— Problem to work on —
Up to and including the line containing "ZnHg₃SSeTe₂ (space group", set down each line of the entries below exactly, starting from the first, and leave out the rest.

── Given information

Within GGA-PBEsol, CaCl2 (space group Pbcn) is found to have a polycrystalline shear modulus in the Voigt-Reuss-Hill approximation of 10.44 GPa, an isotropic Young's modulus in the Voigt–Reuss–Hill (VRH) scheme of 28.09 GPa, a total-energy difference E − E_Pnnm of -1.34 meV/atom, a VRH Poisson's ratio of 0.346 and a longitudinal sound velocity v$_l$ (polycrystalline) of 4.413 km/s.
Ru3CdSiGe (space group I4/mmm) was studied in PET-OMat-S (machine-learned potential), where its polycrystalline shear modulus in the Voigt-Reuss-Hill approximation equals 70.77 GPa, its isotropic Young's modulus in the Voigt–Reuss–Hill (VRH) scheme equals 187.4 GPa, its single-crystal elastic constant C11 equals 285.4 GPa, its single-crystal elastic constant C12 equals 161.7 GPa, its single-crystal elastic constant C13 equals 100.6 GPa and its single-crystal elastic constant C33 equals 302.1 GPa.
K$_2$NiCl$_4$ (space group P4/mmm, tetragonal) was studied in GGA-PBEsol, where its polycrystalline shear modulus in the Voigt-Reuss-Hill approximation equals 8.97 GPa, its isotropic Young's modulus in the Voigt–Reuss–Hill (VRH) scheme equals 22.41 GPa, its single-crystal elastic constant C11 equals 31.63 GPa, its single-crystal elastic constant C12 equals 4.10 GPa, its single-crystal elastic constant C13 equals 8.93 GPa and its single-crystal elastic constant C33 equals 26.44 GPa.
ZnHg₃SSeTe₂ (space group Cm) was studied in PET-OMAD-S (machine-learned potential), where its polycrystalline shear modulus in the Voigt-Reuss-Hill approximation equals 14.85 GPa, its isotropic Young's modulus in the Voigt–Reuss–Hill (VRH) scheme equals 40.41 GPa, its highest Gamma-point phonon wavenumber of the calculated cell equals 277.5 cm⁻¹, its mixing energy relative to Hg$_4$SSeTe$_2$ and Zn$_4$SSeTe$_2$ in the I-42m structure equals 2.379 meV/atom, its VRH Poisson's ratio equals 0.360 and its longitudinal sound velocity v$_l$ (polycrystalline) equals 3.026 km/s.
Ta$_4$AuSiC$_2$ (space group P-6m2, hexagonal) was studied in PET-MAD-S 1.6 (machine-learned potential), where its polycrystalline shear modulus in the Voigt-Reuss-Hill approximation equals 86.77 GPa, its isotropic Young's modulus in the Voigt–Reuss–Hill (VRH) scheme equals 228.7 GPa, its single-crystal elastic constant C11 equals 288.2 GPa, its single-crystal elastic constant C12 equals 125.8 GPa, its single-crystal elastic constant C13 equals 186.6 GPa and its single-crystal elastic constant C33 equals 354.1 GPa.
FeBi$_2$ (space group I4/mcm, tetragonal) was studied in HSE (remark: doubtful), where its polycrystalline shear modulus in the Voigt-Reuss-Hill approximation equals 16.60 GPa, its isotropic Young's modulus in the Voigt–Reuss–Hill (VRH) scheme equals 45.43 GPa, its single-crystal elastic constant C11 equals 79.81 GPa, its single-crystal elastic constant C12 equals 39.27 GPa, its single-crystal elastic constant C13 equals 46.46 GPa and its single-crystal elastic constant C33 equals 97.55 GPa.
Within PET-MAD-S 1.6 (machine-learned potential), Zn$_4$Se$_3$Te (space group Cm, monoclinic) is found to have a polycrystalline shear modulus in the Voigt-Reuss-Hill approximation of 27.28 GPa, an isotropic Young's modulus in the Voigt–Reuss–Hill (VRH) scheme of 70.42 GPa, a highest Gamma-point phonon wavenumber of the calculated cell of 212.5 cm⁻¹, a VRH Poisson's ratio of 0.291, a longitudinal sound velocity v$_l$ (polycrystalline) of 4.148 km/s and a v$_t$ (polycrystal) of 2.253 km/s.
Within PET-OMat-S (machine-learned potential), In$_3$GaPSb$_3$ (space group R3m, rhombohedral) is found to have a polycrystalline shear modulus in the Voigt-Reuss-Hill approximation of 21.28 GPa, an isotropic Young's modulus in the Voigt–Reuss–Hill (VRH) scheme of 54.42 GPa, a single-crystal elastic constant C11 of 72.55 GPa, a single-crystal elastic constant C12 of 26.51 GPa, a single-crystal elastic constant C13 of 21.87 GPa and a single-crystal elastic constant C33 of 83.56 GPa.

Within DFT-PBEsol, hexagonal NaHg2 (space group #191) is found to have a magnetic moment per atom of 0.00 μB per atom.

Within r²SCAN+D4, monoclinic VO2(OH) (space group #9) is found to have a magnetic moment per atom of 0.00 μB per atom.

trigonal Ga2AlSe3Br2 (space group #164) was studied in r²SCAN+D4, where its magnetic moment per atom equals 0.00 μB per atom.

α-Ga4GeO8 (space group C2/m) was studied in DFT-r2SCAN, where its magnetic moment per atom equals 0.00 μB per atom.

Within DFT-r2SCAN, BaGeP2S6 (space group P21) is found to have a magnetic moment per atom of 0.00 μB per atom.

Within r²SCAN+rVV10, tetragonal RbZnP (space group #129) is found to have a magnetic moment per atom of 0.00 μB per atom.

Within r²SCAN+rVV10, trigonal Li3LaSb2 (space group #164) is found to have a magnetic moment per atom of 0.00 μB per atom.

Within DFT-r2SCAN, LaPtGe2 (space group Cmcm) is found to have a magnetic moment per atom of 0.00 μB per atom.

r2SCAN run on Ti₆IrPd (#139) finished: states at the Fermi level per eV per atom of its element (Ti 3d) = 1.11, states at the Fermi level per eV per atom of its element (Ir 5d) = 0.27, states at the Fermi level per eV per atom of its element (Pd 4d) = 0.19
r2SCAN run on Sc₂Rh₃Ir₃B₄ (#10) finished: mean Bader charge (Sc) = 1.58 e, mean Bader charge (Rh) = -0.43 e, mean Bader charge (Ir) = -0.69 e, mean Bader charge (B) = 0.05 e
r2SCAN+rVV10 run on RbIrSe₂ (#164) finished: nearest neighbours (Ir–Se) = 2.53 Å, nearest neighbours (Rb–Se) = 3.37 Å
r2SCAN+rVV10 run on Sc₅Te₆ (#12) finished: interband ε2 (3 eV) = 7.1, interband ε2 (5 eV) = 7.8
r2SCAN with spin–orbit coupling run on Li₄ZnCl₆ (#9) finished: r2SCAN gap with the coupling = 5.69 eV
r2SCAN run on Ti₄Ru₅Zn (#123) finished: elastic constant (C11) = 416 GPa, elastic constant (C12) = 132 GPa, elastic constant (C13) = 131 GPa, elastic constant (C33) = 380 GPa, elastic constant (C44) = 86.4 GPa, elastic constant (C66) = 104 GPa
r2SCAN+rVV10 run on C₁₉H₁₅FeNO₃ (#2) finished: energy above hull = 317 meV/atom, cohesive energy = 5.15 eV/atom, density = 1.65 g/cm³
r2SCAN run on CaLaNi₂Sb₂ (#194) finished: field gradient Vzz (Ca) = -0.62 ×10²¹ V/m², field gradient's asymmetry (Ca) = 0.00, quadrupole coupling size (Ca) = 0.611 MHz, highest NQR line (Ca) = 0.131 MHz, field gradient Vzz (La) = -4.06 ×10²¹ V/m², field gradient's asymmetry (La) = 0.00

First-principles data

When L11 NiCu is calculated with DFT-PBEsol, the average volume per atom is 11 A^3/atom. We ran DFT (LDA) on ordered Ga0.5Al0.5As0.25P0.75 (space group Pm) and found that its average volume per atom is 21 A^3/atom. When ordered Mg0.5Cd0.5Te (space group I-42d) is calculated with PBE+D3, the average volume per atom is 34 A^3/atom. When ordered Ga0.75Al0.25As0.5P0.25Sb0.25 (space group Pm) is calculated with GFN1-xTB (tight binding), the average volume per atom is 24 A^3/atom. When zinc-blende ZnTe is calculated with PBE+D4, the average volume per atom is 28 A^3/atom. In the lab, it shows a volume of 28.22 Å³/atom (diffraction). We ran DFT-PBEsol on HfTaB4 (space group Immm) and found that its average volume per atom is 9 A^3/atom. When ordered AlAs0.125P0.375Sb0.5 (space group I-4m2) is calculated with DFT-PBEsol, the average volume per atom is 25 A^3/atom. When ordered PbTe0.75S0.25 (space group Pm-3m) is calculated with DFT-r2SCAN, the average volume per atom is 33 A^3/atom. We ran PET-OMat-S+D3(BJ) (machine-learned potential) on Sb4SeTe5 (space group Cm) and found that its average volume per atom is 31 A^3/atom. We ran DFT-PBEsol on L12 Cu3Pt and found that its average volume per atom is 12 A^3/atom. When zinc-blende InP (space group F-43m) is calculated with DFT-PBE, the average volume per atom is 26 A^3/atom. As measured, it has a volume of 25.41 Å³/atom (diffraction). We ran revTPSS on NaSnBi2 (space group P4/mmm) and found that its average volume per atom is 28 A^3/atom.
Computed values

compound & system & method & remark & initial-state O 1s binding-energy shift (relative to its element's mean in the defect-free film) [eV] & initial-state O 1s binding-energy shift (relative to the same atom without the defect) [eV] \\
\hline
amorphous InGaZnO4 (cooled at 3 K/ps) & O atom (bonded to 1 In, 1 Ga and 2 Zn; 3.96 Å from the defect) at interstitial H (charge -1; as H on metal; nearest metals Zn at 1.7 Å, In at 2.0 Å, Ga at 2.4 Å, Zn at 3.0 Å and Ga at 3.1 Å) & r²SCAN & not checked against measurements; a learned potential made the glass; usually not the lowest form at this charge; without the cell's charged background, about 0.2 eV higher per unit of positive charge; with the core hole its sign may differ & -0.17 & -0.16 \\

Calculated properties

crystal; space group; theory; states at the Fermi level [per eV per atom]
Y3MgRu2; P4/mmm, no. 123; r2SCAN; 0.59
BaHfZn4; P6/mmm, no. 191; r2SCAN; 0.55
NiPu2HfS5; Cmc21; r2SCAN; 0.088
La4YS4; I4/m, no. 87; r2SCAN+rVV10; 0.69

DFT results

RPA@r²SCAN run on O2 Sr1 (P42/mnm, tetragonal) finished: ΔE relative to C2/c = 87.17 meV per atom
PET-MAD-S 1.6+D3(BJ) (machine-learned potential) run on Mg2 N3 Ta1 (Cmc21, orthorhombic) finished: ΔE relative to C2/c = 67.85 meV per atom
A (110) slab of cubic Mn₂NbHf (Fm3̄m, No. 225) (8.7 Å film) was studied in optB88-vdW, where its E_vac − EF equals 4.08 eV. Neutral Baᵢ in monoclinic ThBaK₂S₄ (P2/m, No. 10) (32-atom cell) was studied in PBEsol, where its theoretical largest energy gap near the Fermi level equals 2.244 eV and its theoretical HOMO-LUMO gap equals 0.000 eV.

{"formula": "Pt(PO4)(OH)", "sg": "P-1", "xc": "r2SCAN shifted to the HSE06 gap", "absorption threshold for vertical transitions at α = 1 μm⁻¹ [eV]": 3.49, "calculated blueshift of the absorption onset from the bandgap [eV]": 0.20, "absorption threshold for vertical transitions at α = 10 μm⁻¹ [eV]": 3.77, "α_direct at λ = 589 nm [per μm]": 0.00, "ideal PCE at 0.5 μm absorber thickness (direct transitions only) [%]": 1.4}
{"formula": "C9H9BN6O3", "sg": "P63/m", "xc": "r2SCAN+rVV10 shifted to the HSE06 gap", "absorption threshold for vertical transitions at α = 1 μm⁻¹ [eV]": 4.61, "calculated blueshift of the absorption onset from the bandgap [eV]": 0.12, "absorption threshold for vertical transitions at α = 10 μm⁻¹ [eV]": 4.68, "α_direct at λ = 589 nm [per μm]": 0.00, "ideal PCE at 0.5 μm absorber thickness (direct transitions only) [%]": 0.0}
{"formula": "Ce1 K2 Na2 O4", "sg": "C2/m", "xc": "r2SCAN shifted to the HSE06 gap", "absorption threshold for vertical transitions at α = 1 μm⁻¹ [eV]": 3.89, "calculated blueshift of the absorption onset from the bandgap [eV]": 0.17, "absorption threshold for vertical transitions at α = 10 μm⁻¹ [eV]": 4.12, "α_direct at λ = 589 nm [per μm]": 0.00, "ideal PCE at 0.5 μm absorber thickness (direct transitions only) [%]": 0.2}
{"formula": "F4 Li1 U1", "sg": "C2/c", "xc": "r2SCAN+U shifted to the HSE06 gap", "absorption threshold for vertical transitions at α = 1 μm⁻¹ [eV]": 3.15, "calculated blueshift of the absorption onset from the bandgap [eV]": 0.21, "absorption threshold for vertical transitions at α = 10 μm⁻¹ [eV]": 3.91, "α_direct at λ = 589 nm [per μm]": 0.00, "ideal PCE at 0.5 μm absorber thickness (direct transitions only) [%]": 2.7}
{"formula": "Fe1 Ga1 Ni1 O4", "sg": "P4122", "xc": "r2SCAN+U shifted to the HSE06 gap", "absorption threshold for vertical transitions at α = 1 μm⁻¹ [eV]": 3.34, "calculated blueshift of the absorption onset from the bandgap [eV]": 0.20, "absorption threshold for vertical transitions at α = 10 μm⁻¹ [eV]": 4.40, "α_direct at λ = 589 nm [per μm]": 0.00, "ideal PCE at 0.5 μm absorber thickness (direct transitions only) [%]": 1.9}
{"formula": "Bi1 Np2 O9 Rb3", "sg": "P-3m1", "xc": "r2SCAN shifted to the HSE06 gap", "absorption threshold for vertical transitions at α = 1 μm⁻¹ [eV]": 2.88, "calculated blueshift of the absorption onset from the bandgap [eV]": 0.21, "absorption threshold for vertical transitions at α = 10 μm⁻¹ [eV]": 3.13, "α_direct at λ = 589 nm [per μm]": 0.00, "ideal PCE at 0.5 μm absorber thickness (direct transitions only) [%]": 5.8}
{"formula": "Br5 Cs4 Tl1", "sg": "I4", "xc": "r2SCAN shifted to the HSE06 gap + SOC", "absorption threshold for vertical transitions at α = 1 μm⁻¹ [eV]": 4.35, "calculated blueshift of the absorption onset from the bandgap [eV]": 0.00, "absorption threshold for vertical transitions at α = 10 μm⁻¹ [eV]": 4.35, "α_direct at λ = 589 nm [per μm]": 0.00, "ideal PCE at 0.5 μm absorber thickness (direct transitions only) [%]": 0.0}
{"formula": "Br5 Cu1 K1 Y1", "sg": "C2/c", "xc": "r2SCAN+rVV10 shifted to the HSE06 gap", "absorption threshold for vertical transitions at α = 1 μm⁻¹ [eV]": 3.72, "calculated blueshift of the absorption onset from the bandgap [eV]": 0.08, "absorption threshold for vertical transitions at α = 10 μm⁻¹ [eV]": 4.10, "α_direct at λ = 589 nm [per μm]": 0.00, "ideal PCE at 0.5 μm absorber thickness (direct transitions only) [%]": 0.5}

────

— Task answer —
Within GGA-PBEsol, CaCl2 (space group Pbcn) is found to have a polycrystalline shear modulus in the Voigt-Reuss-Hill approximation of 10.44 GPa, an isotropic Young's modulus in the Voigt–Reuss–Hill (VRH) scheme of 28.09 GPa, a total-energy difference E − E_Pnnm of -1.34 meV/atom, a VRH Poisson's ratio of 0.346 and a longitudinal sound velocity v$_l$ (polycrystalline) of 4.413 km/s.
Ru3CdSiGe (space group I4/mmm) was studied in PET-OMat-S (machine-learned potential), where its polycrystalline shear modulus in the Voigt-Reuss-Hill approximation equals 70.77 GPa, its isotropic Young's modulus in the Voigt–Reuss–Hill (VRH) scheme equals 187.4 GPa, its single-crystal elastic constant C11 equals 285.4 GPa, its single-crystal elastic constant C12 equals 161.7 GPa, its single-crystal elastic constant C13 equals 100.6 GPa and its single-crystal elastic constant C33 equals 302.1 GPa.
K$_2$NiCl$_4$ (space group P4/mmm, tetragonal) was studied in GGA-PBEsol, where its polycrystalline shear modulus in the Voigt-Reuss-Hill approximation equals 8.97 GPa, its isotropic Young's modulus in the Voigt–Reuss–Hill (VRH) scheme equals 22.41 GPa, its single-crystal elastic constant C11 equals 31.63 GPa, its single-crystal elastic constant C12 equals 4.10 GPa, its single-crystal elastic constant C13 equals 8.93 GPa and its single-crystal elastic constant C33 equals 26.44 GPa.
ZnHg₃SSeTe₂ (space group Cm) was studied in PET-OMAD-S (machine-learned potential), where its polycrystalline shear modulus in the Voigt-Reuss-Hill approximation equals 14.85 GPa, its isotropic Young's modulus in the Voigt–Reuss–Hill (VRH) scheme equals 40.41 GPa, its highest Gamma-point phonon wavenumber of the calculated cell equals 277.5 cm⁻¹, its mixing energy relative to Hg$_4$SSeTe$_2$ and Zn$_4$SSeTe$_2$ in the I-42m structure equals 2.379 meV/atom, its VRH Poisson's ratio equals 0.360 and its longitudinal sound velocity v$_l$ (polycrystalline) equals 3.026 km/s.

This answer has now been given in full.